__What this task involves__: Using the post on angst towards the Church, explain in one or two sentences why the writer's friends wanted to plant a church, covering both the one individual who stands apart and all of the others.

__Passage for review__:
____________________
Wednesday, December 10, 2008

The Evolution of Angst

As a young Christian leader I've felt that I've been around many of my beloved peers who have an unbelievable amount of angst towards the Church. I have to admit there are many reasons why one would find themselves a little frustrated about certain realities of the condition of the Church. But what has become increasingly worrisome for myself is that those who live with such angst usually resort to one of two options to resolve it: leave the church (the institution) or go plant a church. It's almost like when you went to a friend's house and you brought the cool toy and whenever you weren't able to play with it as much as you wanted--you'd rip the toy out of your friend's hands and you'd take your toy and go home. It's almost as if the angst has taken many of my dear friends to a place of "I'm taking my toy and going home" and I may never come back. Or they resort to planting a church. Out of the many conversations I've had with friends who want to plant a church--there is only one individual who actually desired to plant a church due to the leading of God to do so. All of the others flowed out of their frustration with their local church and their great desire to find a good reason to leave. Scary you ask--very much so.
____________________
__Extracted material__:
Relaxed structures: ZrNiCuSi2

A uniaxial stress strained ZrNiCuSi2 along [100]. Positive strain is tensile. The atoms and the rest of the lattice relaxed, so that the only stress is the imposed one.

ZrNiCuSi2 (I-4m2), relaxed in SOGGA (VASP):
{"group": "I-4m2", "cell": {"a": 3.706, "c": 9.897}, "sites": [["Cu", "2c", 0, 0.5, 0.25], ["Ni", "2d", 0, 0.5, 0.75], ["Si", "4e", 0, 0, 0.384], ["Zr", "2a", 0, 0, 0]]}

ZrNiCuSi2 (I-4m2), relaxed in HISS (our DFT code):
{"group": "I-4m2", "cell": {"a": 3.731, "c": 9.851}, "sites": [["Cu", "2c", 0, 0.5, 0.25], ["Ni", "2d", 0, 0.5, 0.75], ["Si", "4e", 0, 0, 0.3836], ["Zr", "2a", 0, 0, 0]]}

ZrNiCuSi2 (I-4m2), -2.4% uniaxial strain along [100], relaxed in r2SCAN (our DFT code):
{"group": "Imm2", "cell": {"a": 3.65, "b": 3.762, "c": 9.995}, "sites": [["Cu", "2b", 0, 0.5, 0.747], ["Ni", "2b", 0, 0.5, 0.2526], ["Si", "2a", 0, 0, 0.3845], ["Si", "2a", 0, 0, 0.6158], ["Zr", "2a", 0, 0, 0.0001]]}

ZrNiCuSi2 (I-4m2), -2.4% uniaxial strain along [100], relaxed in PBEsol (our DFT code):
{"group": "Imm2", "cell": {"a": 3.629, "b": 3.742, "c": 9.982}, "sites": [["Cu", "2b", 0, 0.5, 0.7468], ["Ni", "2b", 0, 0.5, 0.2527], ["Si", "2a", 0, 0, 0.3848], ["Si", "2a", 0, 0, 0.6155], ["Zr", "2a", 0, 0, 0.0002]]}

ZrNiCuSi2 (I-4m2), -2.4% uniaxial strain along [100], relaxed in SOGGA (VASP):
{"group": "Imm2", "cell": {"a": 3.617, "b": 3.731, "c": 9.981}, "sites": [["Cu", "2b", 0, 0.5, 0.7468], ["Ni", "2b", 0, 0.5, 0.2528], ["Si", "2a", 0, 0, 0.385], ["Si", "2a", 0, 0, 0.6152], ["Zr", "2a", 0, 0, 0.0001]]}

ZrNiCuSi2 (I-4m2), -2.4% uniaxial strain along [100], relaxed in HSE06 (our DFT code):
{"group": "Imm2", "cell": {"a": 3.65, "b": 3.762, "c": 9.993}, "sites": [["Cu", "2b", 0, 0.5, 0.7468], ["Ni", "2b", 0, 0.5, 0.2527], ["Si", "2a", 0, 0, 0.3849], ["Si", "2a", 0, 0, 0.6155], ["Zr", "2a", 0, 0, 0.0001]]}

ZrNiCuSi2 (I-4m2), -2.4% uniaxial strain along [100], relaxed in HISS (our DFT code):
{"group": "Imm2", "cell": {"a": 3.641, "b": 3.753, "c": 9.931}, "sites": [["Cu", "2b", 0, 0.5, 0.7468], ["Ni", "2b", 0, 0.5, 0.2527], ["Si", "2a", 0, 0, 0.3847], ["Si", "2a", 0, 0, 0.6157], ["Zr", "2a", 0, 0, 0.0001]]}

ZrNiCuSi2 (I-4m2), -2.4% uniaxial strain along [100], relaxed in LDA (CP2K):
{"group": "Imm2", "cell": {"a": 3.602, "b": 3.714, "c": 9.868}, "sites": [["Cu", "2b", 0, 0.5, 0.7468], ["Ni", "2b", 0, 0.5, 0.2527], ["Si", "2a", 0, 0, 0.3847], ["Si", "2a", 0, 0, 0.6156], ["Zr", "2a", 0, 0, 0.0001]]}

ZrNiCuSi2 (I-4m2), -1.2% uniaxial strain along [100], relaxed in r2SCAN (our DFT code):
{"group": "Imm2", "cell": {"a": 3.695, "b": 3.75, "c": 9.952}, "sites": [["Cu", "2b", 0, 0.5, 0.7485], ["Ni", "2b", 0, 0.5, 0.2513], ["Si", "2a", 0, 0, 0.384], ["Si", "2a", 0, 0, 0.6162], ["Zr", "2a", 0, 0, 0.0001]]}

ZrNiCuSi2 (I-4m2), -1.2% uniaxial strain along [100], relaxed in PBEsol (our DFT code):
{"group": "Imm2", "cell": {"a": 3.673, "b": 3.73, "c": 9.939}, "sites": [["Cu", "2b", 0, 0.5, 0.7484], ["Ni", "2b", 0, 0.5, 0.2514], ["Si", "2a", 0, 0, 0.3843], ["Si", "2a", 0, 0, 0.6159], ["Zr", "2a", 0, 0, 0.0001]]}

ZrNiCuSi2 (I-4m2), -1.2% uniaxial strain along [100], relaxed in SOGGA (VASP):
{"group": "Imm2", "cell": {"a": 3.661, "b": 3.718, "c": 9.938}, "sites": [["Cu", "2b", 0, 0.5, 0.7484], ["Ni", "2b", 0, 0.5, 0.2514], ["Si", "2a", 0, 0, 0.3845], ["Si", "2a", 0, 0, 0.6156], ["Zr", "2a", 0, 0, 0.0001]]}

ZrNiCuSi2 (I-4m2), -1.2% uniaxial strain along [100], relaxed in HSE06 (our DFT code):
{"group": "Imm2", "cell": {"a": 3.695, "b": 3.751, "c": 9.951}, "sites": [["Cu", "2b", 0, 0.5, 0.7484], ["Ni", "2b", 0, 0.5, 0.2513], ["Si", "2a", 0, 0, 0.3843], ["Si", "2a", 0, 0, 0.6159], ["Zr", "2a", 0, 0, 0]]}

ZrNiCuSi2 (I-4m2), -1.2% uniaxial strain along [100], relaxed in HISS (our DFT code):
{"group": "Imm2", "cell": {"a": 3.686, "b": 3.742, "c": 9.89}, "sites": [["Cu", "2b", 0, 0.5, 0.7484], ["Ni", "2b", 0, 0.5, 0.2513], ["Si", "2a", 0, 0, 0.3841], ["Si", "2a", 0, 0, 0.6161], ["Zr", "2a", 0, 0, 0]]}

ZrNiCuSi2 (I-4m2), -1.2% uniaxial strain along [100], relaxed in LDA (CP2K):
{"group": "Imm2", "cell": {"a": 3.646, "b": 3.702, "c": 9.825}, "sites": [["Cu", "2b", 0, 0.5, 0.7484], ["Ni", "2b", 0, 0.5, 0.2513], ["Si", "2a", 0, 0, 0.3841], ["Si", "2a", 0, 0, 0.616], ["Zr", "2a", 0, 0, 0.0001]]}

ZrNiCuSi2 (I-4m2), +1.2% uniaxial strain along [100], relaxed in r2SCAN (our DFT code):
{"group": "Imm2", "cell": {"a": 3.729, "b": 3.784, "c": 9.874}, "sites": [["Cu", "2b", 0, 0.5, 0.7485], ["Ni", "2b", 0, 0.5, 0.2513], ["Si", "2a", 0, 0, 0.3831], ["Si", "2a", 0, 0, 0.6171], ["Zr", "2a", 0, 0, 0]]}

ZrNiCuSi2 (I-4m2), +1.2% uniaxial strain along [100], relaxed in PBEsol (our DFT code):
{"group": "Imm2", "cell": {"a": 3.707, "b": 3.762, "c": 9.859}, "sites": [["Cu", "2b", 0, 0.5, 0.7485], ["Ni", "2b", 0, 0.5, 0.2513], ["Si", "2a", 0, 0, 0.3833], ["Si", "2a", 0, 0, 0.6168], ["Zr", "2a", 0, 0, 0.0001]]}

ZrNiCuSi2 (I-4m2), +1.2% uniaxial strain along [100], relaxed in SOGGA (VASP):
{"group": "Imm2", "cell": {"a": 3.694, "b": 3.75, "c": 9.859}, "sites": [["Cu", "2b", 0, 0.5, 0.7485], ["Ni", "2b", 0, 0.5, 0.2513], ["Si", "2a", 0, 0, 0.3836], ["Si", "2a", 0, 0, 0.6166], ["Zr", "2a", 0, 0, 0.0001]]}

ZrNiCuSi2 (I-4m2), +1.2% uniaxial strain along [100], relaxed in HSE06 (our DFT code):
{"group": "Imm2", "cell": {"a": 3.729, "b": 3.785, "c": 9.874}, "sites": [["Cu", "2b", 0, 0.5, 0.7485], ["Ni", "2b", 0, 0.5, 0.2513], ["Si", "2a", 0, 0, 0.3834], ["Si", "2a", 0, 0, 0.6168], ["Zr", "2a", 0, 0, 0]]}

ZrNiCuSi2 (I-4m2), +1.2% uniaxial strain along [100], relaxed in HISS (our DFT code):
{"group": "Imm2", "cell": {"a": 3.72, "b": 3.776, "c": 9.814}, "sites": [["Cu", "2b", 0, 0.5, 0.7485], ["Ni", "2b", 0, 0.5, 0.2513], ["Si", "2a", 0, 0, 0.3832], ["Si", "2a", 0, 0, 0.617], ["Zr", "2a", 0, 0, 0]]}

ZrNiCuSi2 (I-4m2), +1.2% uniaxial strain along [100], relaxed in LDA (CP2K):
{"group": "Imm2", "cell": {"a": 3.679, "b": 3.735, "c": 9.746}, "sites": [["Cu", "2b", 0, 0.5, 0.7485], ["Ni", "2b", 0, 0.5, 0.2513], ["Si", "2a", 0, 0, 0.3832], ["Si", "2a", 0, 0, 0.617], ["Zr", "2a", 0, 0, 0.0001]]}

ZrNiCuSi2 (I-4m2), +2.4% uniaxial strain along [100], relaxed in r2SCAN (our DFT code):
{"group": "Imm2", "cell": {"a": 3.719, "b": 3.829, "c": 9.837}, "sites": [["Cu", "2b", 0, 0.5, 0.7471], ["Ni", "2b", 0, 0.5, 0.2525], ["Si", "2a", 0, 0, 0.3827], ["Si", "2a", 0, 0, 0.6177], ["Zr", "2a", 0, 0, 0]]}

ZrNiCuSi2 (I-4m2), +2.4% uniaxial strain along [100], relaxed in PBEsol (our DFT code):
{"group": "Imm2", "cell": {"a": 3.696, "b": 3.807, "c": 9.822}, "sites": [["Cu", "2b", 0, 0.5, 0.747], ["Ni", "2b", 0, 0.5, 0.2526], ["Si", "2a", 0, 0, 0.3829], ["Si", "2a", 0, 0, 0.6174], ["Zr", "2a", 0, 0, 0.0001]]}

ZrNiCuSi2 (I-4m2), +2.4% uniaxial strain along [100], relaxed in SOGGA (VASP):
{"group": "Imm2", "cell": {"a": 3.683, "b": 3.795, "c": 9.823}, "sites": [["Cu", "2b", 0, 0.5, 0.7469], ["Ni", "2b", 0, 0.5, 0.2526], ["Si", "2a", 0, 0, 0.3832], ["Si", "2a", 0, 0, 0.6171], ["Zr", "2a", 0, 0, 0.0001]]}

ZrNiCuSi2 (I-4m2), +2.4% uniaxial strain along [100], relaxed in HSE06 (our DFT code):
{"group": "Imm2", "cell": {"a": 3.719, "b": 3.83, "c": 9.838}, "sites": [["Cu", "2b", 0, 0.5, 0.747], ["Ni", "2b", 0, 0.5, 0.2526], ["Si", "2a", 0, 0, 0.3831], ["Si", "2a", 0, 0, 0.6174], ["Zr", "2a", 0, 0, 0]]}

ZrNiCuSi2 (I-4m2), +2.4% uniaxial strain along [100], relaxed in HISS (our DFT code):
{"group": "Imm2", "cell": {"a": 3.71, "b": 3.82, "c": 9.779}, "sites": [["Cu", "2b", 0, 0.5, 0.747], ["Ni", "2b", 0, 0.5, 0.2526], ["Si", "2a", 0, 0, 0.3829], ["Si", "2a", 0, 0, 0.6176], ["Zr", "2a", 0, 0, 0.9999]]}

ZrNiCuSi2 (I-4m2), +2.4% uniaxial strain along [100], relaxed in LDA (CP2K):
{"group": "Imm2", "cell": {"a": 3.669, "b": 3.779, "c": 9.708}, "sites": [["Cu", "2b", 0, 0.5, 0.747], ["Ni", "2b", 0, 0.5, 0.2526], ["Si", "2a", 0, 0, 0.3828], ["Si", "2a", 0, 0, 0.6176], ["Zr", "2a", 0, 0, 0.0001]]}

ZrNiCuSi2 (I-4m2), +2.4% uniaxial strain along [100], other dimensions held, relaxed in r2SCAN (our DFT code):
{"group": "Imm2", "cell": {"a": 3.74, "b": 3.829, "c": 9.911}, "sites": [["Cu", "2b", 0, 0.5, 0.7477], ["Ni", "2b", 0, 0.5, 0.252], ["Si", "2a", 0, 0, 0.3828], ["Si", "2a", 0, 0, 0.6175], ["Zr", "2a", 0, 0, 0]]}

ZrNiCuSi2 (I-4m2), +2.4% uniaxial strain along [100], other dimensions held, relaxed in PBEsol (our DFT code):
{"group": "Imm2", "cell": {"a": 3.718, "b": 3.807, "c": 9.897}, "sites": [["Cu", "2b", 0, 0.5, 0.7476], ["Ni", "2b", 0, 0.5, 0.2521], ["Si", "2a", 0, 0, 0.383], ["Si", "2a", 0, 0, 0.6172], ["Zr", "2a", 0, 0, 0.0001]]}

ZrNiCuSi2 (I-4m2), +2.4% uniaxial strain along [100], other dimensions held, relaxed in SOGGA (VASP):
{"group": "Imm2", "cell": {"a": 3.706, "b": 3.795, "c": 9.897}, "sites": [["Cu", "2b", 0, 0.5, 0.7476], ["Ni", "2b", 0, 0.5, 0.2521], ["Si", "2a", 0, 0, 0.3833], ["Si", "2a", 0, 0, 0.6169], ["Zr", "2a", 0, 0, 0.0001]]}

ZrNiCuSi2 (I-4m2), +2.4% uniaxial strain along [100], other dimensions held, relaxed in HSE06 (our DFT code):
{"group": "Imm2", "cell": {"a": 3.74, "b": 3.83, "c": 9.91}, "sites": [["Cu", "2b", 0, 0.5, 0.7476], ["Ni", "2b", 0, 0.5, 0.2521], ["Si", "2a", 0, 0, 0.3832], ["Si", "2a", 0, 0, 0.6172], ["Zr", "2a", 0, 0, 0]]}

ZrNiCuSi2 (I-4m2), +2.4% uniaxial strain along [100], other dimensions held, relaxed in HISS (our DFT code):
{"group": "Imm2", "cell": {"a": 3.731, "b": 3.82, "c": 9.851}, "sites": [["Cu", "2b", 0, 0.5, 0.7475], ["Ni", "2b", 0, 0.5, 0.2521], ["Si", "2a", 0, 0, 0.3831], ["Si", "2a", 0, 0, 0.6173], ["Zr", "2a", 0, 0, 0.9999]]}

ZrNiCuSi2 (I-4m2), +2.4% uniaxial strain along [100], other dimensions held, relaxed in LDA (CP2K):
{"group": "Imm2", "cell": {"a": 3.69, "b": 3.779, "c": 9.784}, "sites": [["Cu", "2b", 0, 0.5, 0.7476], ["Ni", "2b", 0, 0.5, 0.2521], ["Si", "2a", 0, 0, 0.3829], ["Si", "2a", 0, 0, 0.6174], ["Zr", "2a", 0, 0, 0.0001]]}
____________________
__Response__: One individual desired to plant a church because of the leading of God to do so. For all of the others, the wish flowed out of frustration with their local church and a great desire to find a good reason to leave.